Cornwall Council is set to cut hundreds of jobs after revealing that it needs to reduce its wage bill by £18million.

An email sent out to councillors on behalf of council leader Linda Taylor explained that they need to make the cuts by the end of March 2022.

It explains that this will be done by continuing a recruitment freeze and deleting vacancies and inviting staff to take voluntary redundancy.

The note does not provide details for the number of jobs which could be cut but it explains that it needs to save £18m from a current staff spend of around £200m. It states that compulsory redundancies “will be unavoidable” but says that measures will be taken to minimise them.

Conservative leader Cllr Taylor had already warned that there would be “tough decisions” ahead with the council facing its toughest budget setting yet while deputy leader David Harris, responsible for finance, has also warned that “there’s no money”.

The email to councillors reads: “At this stage, we have set a target to reduce our workforce spend by c£18m by 31 March 2022, against a current workforce spend of c£200m.

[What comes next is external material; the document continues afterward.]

0.6198, 0.5033, 0.8473], ["Be", 0.1341, 0.5896, 0.662], ["O", 0.2119, 0.8954, 0.809], ["In", 0.2033, 0.2132, 0.8689], ["Be", 0.0925, 0.9414, 0.6119], ["O", 0.2711, 0.4678, 0.951], ["Be", 0.0675, 0.7505, 0.6293], ["O", 0.3476, 0.6588, 0.5684], ["In", 0.5616, 0.9171, 0.5632], ["Be", 0.2559, 0.9499, 0.8513], ["O", 0.0022, 0.7999, 0.9617], ["In", 0.1591, 0.0495, 0.7733], ["O", 0.7893, 0.0081, 0.6029], ["O", 0.7772, 0.6499, 0.6485], ["Be", 0.2868, 0.5393, 0.5548], ["O", 0.1931, 0.7243, 0.6588], ["O", 0.8752, 0.3715, 0.4336], ["O", 0.6422, 0.1554, 0.6498], ["O", 0.6425, 0.7694, 0.7585], ["Be", 0.7969, 0.4659, 0.5527], ["Be", 0.7564, 0.4271, 0.7136], ["O", 0.6354, 0.0987, 0.8769], ["Be", 0.1217, 0.6216, 0.4873], ["O", 0.4701, 0.0538, 0.4743], ["Be", 0.5881, 0.4857, 0.574], ["Be", 0.1164, 0.3412, 0.7877], ["O", 0.2331, 0.5251, 0.5104], ["O", 0.4392, 0.5075, 0.4624], ["O", 0.8217, 0.3658, 0.5223]]}, "definitions": "The barrier for holes is the channel's valence edge less the insulator's, and that for electrons is the insulator's conduction edge less the channel's. By our own rule, the glass's valence edge passes over one filled level for every 20 anions, which in oxides usually puts it 0.2 to 0.7 eV under the highest, and with nitrogen can put it further. Its conduction edge passes over up to as many empty levels that are spread over fewer than ten atoms.", "notes_on_the_results": {"why_null": "Most of this design's stacks have no gap, so charge can cross their interfaces and pin the line-up. The mean barriers are left null, as are those of each stack with no gap."}, "run_times": ["r²SCAN and HSE06 on the channel's crystal in our DFT code (8 atoms): 26 s on 16 vCPUs (Intel Xeon).", "melt, quench and vibrations of the glass with PET-MAD, 6 runs (142 atoms): 2,126 to 3,503 s each on 4 vCPUs (AMD EPYC, Intel Xeon).", "r²SCAN relaxation of the glass in our DFT code, 6 runs (142 atoms): 213 to 849 s each on 16 vCPUs (AMD EPYC).", "levels of the glass in our DFT code, once with HSE06 and twice with dielectric-dependent PBE0, 6 runs (142 atoms): 196 to 513 s each on 16 vCPUs (AMD EPYC).", "melt and quench of the insulator on the channel with PET-MAD, 10 runs (261 atoms): 742 to 6,594 s each on 16 vCPUs (AMD EPYC, Intel Xeon).", "r²SCAN relaxation of the stack in our DFT code, 10 runs (261 atoms): 170 to 420 s each on 16 vCPUs (AMD EPYC, Intel Xeon)."]}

“This is our best current estimate of the financial reduction we will need to make from our workforce to meet our budget gap, and may change as work progresses to set out MTFP (medium term financial plan) over the coming months.

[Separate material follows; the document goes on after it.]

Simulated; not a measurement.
{"title": "Selective deposition: binding and first reactions of GeCl₄ [germanium tetrachloride] on amorphous Si₂N₂O with 1.7 NH₂, 3.4 OH and 3.4 NH per nm²", "notation": "A star marks what is bound to the surface.", "series": [{"series": "Selective deposition: GeCl₄ [germanium tetrachloride] on each surface", "what_changes": "the surface"}, {"series": "Selective deposition: each precursor on amorphous Si₂N₂O with 1.7 NH₂, 3.4 OH and 3.4 NH per nm²", "what_changes": "the precursor"}], "method": {"slab": "The slab was cut from a glass that learned NEP potentials quenched from the melt, and that r²SCAN+rVV10 relaxed to zero stress. Its lower part is held, and the cut bonds there are capped with H. The learned PET-MAD-S 1.6 annealed both the glass and the slab's top, and r²SCAN+rVV10 then chose among several forms. For this record DFT relaxed all but the 43 held atoms of the slab's 115 (Si₃₅N₃₈H₂₄O₁₈), in a periodic cell of 10.92 by 10.79 Å at 90° (1.18 nm²) that is 30 Å high.", "dft": "Plane-wave PAW DFT, with a cutoff of 540 eV (around which the plane waves fade out), the Γ point alone, Gaussian smearing of 0.01 eV and a dipole correction. Each gas is one molecule in a box, at the same cutoff. Structures were converged on r²SCAN+rVV10's own forces, to 0.03 eV/Å unless a doubt says otherwise, by our optimiser, in which a learned potential only chooses the next point. Each energy is then a single point with a search for lower electronic states, magnetic ones included. The values in HSE06-D3(BJ), optB88-vdW, rev-vdW-DF2 and ωB97M-V are such single points on r²SCAN+rVV10's structures, and not those methods' own minima or saddles.", "search_for_poses": "Poses of the whole molecule were proposed by the learned potential PET-MAD-S 1.6.0 and another learned potential, from 208 starts and by brief heating. DFT relaxed 7 of the lowest. The bound state is the lowest that stayed whole, of those and of the reactions' own starts, and a lower one may exist.", "search_for_reactions": "The sorts of reaction were chosen by rule, from the molecule's groups and the face's sites. Each was searched with the potential PET-MAD (PET-MAD-S 1.6, learned from r²SCAN without spin), with D3(BJ) added, from many docked starts at a few sites of each kind and from the lowest poses, by climbing from half-made bonds and by driving them. A second search with a learned potential proposed further paths. DFT followed the likeliest paths of the likeliest sorts, going by their tops and by how firmly their products are held. A product is its own path's, and a lower one may lie at another site. A saddle has a negative curvature in DFT, and was followed down on both sides. No barrier was searched for between the gas, the bound state and a path's own start. A lower path, or another reaction altogether, may exist.", "warnings": "The optimiser's points go through the program's interface for dynamics, which can warn of a trajectory's energy whenever the search jumps to an unrelated structure. A real change of electronic state at a given structure shows against its single point, and is then listed as a doubt.", "states": "All of these are r²SCAN+rVV10's, unless a key names another method. An atom's number is its place in the cell, and a bonded neighbour is any atom within about 1.3 times the sum of the covalent radii, which at a saddle can be a mere contact. Energies count from the surface before the step, with any arriving gas far away. An imaginary wavenumber is from DFT's curvature along a direction that the optimiser's model gave, so its size is a lower limit. A slab's gap and edges are those of the whole thin slab at its k-points, surface states and underside included, so they aren't the material's own. Where a molecule has no bound empty level, its LUMO is a state of its box. The dipole is the whole cell's, and is positive where its positive end is on top. Lists of vibrations hold the other atoms still, and so can give a smaller imaginary one. Positions are those of the molecule and the atoms that hold it, with the vacuum along +z."}, "known_errors": ["This method's transition states missed our check against measurements: r²SCAN+rVV10 put 18 of 19, mostly of small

“We will be taking all measures to reduce the number of compulsory redundancies that may have to be made, starting with the recruitment freeze that is already in place, permanently deleting vacancies held in our staffing establishment, reducing non-essential spend and there will be opportunities for voluntary redundancy in the coming months.

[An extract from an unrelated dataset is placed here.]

1.041 -1.386", "H -0.632 -2.266 1.855", "H -0.437 -0.563 -2.020", "H 0.835 -3.539 -0.703", "H 0.103 -2.172 -0.422", "H -3.818 0.450 0.549", "H 2.165 -1.273 -1.041"]}, "run_times": ["search by a learned potential (OrbMol-v2) plus a model of solvation (31 atoms): 1,202 s on 32 vCPUs (AMD EPYC).", "convergence of saddles, with the descents to their ends, by B3LYP-D4 in C-PCM water, in PySCF, 3 runs (31 atoms): 748 to 919 s each on 16 vCPUs (AMD EPYC).", "relaxation of the lowest candidates by B3LYP-D4 in C-PCM water, in PySCF, 4 runs (31 atoms): 462 to 667 s each on 16 vCPUs (AMD EPYC, Intel Xeon).", "vibrations by B3LYP-D4 in C-PCM water, in PySCF, 7 runs (31 atoms): 730 to 979 s each on 32 vCPUs (AMD EPYC, Intel Xeon).", "search by a learned potential (OrbMol-v2) plus a model of solvation, 3 runs (12 to 22 atoms): 238 to 318 s each on 16 vCPUs (AMD EPYC).", "relaxation of the lowest candidates by B3LYP-D4 in C-PCM water, in PySCF, 2 runs (19 to 22 atoms): 188 to 298 s each on 8 vCPUs (AMD EPYC).", "vibrations by B3LYP-D4 in C-PCM water, in PySCF, 2 runs (19 to 22 atoms): 289 to 498 s each on 16 vCPUs (AMD EPYC, Intel Xeon).", "relaxation of the lowest candidates by B3LYP-D4 in C-PCM water, in PySCF, 2 runs (3 to 12 atoms): 17 to 133 s each on 4 vCPUs (AMD EPYC).", "vibrations by B3LYP-D4 in C-PCM water, in PySCF, 2 runs (3 to 12 atoms): 7 to 235 s each on 4 vCPUs (AMD EPYC, Intel Xeon).", "search by a learned potential (OrbMol-v2) plus a model of solvation (3 atoms): 10 s on 4 vCPUs (AMD EPYC).", "def2-TZVPD single points in PySCF, in four functionals in SMD water, and in ωB97M-V also in C-PCM and a vacuum, 7 runs (31 atoms): 466 to 816 s each on 8 vCPUs (AMD EPYC, Intel Xeon).", "def2-TZVPD single points in PySCF, in four functionals in SMD water, and in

“We will also be working to increase the agility of our organisation to deploy staff internally where posts are held as a result of the recruitment freeze and with partner organisations across Cornwall to support staff with redeployment and outplacement as we anticipate that compulsory redundancies will be unavoidable.

“At this stage we are not able to translate the £18m workforce budget reduction figure into a defined number of roles, as a lot will depend on how the reductions are made and the types of staff that will be impacted, and how much of the reduction can be made through removing vacancies.”